It is far easier to be productive when you are connected to the Internet. Even if you are writing or coding or doing some activity that does not require an online connection, you often need to research something or search your e-mail archive. And even if you are purposely going without a connection (to focus on your task, for example), you ought to be backing up to a cloud semi-regularly. In other words: it can be really annoying to lose your Internet connection or be somewhere without it.
I often observe this secondhand—my wife spends much of her working day commuting. Last week, I observed it firsthand when my commuter train’s engine died, and they shut off power to conserve energy. No electricity, no Internet, and the delay was going to be upwards of an hour.

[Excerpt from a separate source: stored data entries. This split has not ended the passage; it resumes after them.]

orthorhombic Al2Mn (space group Pnma) / DFT-r2SCAN / mean atomic volume 14.2 Å^3/atom
tetragonal Sn2Rh2Sr (space group I4/mmm) / DFT-r2SCAN / color coordinate L* 73 / a* 3 / colour coordinate b* 0.00 / colour coordinate C* (CIELAB) 3
triclinic C20H14N2 (space group P-1) / r2SCAN+rVV10 / second-order elastic constant C24 9.9 GPa / second-order elastic constant C25 10.5 GPa / second-order elastic constant C26 15.2 GPa / second-order elastic constant C34 -0.3 GPa / second-order elastic constant C35 -1.2 GPa / second-order elastic constant C36 0.4 GPa
NiRhIr (space group I4mm) / DFT-r2SCAN / formation energy per atom 0.04 eV per atom
Zn2Sn3O8 (space group C2/m) / DFT-r2SCAN / average Bader volume of Zn 10.5 Å3 / average Bader volume of Sn 10.0 Å3 / average Bader volume of O 13.7 Å3
monoclinic C4H2O4Pb (space group P21/c) / r2SCAN+rVV10 / electron occupation of the 6s subshell per lead atom 1.9 / lead 6s band centre (filled states only, valence band top at zero) -5.02 eV / electron occupation of the 6p subshell per lead atom 0.9 / lead 6p band centre (filled states only, valence band top at zero) -3.49 eV / electron occupation of the 1s subshell per hydrogen atom 0.7 / hydrogen 1s band centre (filled states only, valence band top at zero) -5.50 eV
Ca3YAu4 (space group Im-3m) / DFT-r2SCAN / Ca-3d N(EF) per eV per Ca atom 0.51 / Y-4d N(EF) per eV per Y atom 1.15 / Au-5d N(EF) per eV per Au atom 0.065
Sr4GeTe5 (space group I4) / DFT-HSE06 / calculated band gap 2.52 eV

I panicked. My Kindle and phone batteries were low.
I noticed that all of the commuters were either complaining to each other or to their phones. “I hate the commuter rail! It always does this!” or “I have no idea what I pay taxes for!” or “Will there be refunds?”

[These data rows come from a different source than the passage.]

Computed values

CsAgMgTe2 (space group I-4m2, tetragonal), [100] axis strained uniaxially by +1.5%
functional: DFT (PBEsol)
remark: without LO-TO splitting
maximum zone-center phonon frequency (no LO-TO splitting): 250 cm^-1

MnNiO2 (space group Cmmm, orthorhombic), pressure: 8 GPa
functional: hybrid DFT (HSE06)
mean atomic volume: 9.7 Å³ per atom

DFT results

- monoclinic SnGeTe2 (No. 8): GLLB-SC computed band gap 0.47 eV
- FeSi-type ruthenium monosilicide (No. 198), (001)-oriented surface, film thickness 9.4 Å: HSEsol computed band gap 0.00 eV [observed: bulk RuSi (P213): band gap = 0.26 eV (electrical transport)]
- orthorhombic ZrHf3O8 (No. 65), (100)-oriented surface, film thickness 6.8 Å: PBEsol computed band gap 3.96 eV
- CdZnO2 (P3m1): HSE06 computed band gap 1.43 eV
- rhombohedral Zn2PBr (No. 160): PBE+rVV10L computed band gap 0.00 eV
- AlIn3Ga4Sb8 (Cm): PBE+D3(BJ) computed band gap 0.00 eV
- α-SnSe (Pnma), sheet, 1 layer: LDA computed band gap 0.86 eV [observed: SnSe (alpha phase, Pnma): band gap = 1.4 eV (few layers, film, 6 layers, 4.2 K, scanning tunneling spectroscopy)]
- Ruddlesden-Popper barium orthoplumbate (No. 139), (001)-oriented surface, film thickness 20.1 Å: LDA (VWN) computed band gap 1.17 eV [observed: bulk Ba2PbO4 (tetragonal, I4/mmm): band gap = 1.7 eV (powder)]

Except for the elderly couple who were perfectly content just looking outside at the trees and occasionally talking. I suspect (but don’t know) that they do not have cell phones, laptops, or tablets. And I also suspect that they expect far less of technology than we do.
That couple probably did not understand when the man sitting behind them yelled “it’s a miracle!” when the train started moving again.
The miracle isn’t that the train was fixed—the miracle is that the train works in the first place.
I remembered the pencils and sketch paper in my bag, and the couple projects swimming around in my head that I had not yet thought through yet. It was the perfect time for a brainstorm, a couple nonsensical doodles, and a cursory outline for a blog post.